Founder and CEO Reshma Saujani can empathize with young students who have a passion for learning, but face financial hardship. Saujani, 40, told CNN:
“We found a lot of girls needed to have [some compensation] to replace their summer job or pay for transportation.
“I, personally, was one of those girls. Even if I were passionate about coding, I wouldn’t have been able to participate.”
Saujani, the former deputy public advocate of New York City, founded the organization in 2012 to empower girls to pursue careers in technology and engineering.
She explained that finances have kept students from participating in the summer programs in previous years. This is the first time that the nonprofit has offered scholarships to students. The scholarships, from donors including General Electric, will reportedly range from $400 to $1,400. Approximately 1,560 girls are predicted to participate in the programs this year.
High school juniors and seniors are eligible to apply for the intensive summer programs that run for seven weeks. The courses cover a number of subjects including web development, design, robotics and mobile development. They will be offered in 11 different cities including Atlanta, Austin, Boston, Chicago, Los Angeles, Miami, Newark, New York City, San Francisco, Seattle and Washington D.C.
The gender gap in technology is glaring as more and more computer specialist jobs become available.
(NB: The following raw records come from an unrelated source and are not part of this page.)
compound  space group  case  theory  E_vac − E_VBM [eV]
Pb3BiNiNb3O13(33-1)  Cc  from the bulk band edges  ML-r2SCAN meta-GGA  5.83
In2Ti3S7(102)  P21/m  from the bulk band edges  ML-HSE06 hybrid DFT  5.48
Sb4H4N4O2Zn(010)  P21/c  from the bulk band edges  ML-r2SCAN+rVV10  4.85
C8H11NS7(1-10)  P-1  from the bulk band edges  ML-HSE06 hybrid DFT  5.40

Surrogate-model predictions (not calculations)

cobalt ditelluride (CoTe2) (space group Pnnm) by ML-r2SCAN, quasi-harmonic to first order -> αV/3 at 300 K (r2SCAN) 13 ×10⁻⁶ K⁻¹
Mo2C(010)/SrN2O6(111) by ML-r2SCAN+rVV10 (remark: this method failed a lab check) -> interfacial work of separation 2.7 J m⁻²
Crystal; Theory; Remark; Ideal work of separation with unrelaxed surfaces [J/m2]
crystalline TiWN₂ deposited on a-SiO₂; ML-r2SCAN; a learned potential made the glass; 1.07
crystalline Sc₃Mn deposited on a-ZrO₂, with 7 O/nm² at the interface; ML-r2SCAN; a learned potential made the glass; 3.99
largely disordered NiPb deposited on a-Al₂O₃, with 4.5 O/nm² at the interface; ML-r2SCAN; a learned potential made the glass; 1.51
crystalline AlTc deposited on a-Al₂O₃, with 7 O/nm² at the interface; ML-r2SCAN; a learned potential made the glass; 2.46
WCa deposited on a-Al₂O₃; ML-r2SCAN; a learned potential made the glass; 2.44
Rh3Ag on amorphous ZrO2; ML-r2SCAN; a learned potential made the glass; 1.13
Al3Mn on amorphous ZrO2; ML-r2SCAN; a learned potential made the glass; 1.82
Mg3Ni on amorphous ZrO2 with 4.5 O/nm² between them; ML-r2SCAN; a learned potential made the glass; 3.31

The U.S. Department of Labor estimates that by 2020, there will be 1.4 million job openings to fill. To have a split number of male and female workers in the field, 700,000 women will need to fill those spots.
Tech companies are aware of the gender gap disparity as well. About 1% of women study computer science and 20% of software developers are women. Companies including Accenture, Adobe and Facebook are a few that are sponsoring Girls Who Code’s summer programs by offering mentorship and resources. AT&T has also been a major support to the nonprofit having hosted three summer programs last year.
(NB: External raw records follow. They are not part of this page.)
According to ML-r2SCAN with HSE06 band edges, a VGe2/Si (111) stack (remark: this method failed a lab check) has a ΦBn of 0.51 eV.
According to ML-r2SCAN meta-GGA, Cu2InZn (No. 129) has a compression modulus of 100 GPa.
At the ML-r2SCAN+D4 level, MgC4O2H14Cl4 (P21/c) shows a compression modulus of 13.5 GPa.
At the ML-r2SCAN with HSE06 band edges level, an YGa/GaP (001) stack (remark: this method failed a lab check) shows a ΦBn of 0.91 eV.
According to ML-r2SCAN meta-GGA, Au11Bi3Hf4Pd36 (No. 123) has a predicted VBM–CBM gap of 0.00 eV.
According to ML-r2SCAN+rVV10 with HSE06 band edges, Fm-3m K2O(110) on P-4m2 Si3Ge(110) [diamond structure (100)], fit 2 has a VBO (K2O − Si3Ge) of -2.37 eV.
According to ML-r2SCAN meta-GGA, Ga-doped Ag at 650 K has a segregation free energy at grain boundaries (ΔF_seg) of -0.19 eV.
At the ML-r2SCAN+rVV10 with HSE06 band edges level, a film of rhombohedral ZnSnF6 (01-12) on tetragonal GeO2 (100) shows a VBO (ZnSnF6 − GeO2) of -1.57 eV.
At the ML-HSE06 with spin–orbit coupling level, the junction between Zn0.1875Cd0.8125Se0.5625Te0.4375 and In0.6875Al0.0625Ga0.25As0.75Sb0.25, pseudomorphic on GaSb(110) (remark: this method failed a lab check) shows a VBO (Zn0.1875Cd0.8125Se0.5625Te0.4375 − In0.6875Al0.0625Ga0.25As0.75Sb0.25) of -0.58 eV.
According to ML-r2SCAN+rVV10 with HSE06 band edges, monolayer PtTe2 on ZrSiSe (remark: this method failed a lab check) has a ΦBn of 0.92 eV.
According to ML-r2SCAN+rVV10, Ba4BiOTe (No. 63) has a compression modulus of 35.1 GPa.
According to ML-HSE06 hybrid DFT, lanthanum disilicate (No. 62) has an electronic part of the relative permittivity (εel) of 3.12.
According to ML-HSE06 hybrid DFT, Cs2F12Ga3Na (No. 164) has a predicted VBM–CBM gap of 8.14 eV.
At the ML-r2SCAN meta-GGA level, a (0001) slab of AlGeTe3 (No. 162) shows an IP of 5.61 eV.
At the ML-r2SCAN meta-GGA level, the neutral Va_H defect in C5H6N2O2 (No. 72) (H-rich) shows a defect formation energy of 2.04 eV.
According to ML-r2SCAN meta-GGA, a (101) slab of P4TcV (No. 11) has a WF of 5.04 eV.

Marissa Shorenstein, president of AT&T New York, knows that the work of Girls Who Code makes an impact on the lives of the girls who participate in their programs. Shorenstein told CNN:
“As a tech company ourselves, we need for more diversity within our company.
“It opens [girls] up to the possibility of a career in computer science, which we know is a gateway to better employment for them and a brighter economic future.”